* WHAT YOU NEED TO DO
**1)** According to the passage on The Futurist Cookbook, who translated the book into English?
**2)** Check each statement against the passage on The Futurist Cookbook, answering yes if it agrees and no if it does not, and quote the deciding words exactly: (a) The cookbook first came out in 1932. (b) The cookbook was a populist attempt to improve mass cuisine. (c) Futurist "cooking" used food as a raw material for art.

* EXCERPTED PASSAGE
Food in Literature


 

   The Futurist Cookbook




The Futurist Cookbook, by Italian poet and editor Filippo Tommaso Marinetti, was originally published in 1932 and reprinted in 1989, and translated into English by Suzanne Brill.
But while major newspapers like the Chicago Tribune proclaimed it a bold manifesto to revitalize culture by revolutionizing how people ate, what the media missed at first was that the cookbook was arguably the greatest artistic prank of the twentieth century.
It wasn’t a populist effort to upgrade mass cuisine but, rather, a highbrow quest to raise the nation’s, perhaps the world’s, collective artistic consciousness.
What made Futurist “cooking” so revolutionary was that it drew on food as a raw material for art and cultural commentary reflecting the Futurist idea that human experience is empowered and liberated by the presence of art in everyday life, that osmosis of arte-vita



“The Futurist culinary revolution … has the lofty, noble and universally expedient aim of changing radically the eating habits of our race, strengthening it, dynamizing it and spiritualizing it with brand-new food combinations in which experiment, intelligence and imagination will economically take the place of quantity, banality, repetition and expense.

* GIVEN DATA
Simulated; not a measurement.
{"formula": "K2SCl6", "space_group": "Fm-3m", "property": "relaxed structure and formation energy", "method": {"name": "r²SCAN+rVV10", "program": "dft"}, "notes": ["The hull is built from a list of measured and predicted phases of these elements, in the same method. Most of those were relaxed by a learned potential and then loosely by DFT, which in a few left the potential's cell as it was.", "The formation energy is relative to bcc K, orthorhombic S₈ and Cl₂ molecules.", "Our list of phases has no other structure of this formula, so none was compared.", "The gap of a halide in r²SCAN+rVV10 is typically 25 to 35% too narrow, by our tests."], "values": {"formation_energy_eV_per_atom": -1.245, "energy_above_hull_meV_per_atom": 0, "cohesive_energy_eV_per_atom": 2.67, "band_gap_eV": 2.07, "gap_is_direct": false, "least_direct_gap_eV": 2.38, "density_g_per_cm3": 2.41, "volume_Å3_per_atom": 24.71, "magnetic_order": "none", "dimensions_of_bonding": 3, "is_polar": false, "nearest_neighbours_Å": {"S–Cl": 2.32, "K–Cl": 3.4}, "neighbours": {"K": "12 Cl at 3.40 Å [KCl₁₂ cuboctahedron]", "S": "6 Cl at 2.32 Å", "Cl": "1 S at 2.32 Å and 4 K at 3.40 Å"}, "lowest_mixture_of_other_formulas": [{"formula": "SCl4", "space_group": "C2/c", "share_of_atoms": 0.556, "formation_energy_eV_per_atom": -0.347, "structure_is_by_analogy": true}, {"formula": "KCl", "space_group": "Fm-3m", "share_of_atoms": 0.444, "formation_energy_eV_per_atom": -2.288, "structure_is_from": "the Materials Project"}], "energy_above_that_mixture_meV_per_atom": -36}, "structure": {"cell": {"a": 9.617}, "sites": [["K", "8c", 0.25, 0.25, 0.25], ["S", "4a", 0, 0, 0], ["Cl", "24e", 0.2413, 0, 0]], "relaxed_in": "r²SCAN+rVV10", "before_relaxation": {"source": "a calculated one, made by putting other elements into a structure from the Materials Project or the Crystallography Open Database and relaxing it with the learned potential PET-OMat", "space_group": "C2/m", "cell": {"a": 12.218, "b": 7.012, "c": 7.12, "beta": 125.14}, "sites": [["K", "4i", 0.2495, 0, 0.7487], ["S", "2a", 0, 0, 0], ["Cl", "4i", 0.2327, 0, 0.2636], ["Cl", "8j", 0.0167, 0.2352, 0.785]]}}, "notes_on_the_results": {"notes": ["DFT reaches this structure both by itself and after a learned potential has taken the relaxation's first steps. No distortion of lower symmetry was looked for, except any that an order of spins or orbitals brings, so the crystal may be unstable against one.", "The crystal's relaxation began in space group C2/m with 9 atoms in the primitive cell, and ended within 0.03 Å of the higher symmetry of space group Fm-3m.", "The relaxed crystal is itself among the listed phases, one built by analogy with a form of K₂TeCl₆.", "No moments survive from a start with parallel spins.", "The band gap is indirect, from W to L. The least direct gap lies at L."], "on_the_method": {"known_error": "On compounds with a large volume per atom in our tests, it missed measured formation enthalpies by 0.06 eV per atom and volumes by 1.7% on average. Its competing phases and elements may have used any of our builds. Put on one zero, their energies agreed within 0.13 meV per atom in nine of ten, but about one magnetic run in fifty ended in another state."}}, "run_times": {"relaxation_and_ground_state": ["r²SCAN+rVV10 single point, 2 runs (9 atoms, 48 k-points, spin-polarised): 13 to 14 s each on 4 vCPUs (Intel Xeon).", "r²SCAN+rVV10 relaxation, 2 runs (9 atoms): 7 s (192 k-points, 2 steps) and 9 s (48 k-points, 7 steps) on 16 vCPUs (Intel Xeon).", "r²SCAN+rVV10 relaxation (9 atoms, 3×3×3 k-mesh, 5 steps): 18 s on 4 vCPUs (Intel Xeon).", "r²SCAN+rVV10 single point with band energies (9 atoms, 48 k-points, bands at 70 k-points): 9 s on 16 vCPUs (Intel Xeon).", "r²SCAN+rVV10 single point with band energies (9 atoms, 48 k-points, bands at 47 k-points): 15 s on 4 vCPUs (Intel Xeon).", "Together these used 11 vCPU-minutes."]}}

---

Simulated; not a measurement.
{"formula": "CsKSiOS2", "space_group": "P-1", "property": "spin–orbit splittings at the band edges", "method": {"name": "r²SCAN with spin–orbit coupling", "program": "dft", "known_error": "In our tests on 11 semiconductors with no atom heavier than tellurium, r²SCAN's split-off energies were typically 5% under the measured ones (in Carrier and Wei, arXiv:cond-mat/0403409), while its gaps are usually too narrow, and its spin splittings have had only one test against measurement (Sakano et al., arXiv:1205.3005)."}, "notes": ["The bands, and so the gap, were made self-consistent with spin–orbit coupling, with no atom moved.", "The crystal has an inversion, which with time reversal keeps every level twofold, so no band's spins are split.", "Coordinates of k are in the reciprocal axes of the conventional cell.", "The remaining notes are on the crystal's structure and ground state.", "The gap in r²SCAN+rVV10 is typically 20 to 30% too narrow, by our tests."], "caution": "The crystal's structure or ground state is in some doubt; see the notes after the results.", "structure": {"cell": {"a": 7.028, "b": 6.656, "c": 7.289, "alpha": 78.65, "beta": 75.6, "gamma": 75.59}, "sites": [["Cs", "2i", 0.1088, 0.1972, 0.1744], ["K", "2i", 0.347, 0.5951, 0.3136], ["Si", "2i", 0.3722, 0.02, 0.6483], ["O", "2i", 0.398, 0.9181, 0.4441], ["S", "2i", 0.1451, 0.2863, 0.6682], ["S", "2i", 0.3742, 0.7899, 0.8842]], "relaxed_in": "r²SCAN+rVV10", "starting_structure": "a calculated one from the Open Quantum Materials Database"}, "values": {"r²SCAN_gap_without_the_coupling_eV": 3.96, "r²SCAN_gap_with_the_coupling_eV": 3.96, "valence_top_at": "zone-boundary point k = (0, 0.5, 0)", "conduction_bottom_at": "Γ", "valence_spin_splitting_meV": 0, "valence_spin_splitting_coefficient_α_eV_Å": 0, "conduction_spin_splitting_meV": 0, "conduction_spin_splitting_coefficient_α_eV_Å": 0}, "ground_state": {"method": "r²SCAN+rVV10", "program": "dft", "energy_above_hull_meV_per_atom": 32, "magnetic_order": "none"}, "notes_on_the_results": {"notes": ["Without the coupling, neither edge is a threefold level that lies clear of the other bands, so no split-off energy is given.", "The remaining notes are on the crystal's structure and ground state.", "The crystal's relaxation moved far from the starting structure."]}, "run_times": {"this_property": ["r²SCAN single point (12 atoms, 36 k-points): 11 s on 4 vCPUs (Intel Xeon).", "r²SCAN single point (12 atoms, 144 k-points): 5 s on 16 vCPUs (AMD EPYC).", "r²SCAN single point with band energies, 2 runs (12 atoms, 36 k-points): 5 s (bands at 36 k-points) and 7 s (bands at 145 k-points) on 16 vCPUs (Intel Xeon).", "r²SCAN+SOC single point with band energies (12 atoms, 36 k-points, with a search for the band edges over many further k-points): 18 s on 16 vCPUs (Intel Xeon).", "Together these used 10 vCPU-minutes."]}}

* RESPONSES PER TASK
**1)** Suzanne Brill

**2)**
(a) Yes: "originally published in 1932"
(b) No: "It wasn’t a populist effort to upgrade mass cuisine"
(c) Yes: "it drew on food as a raw material for art and cultural commentary"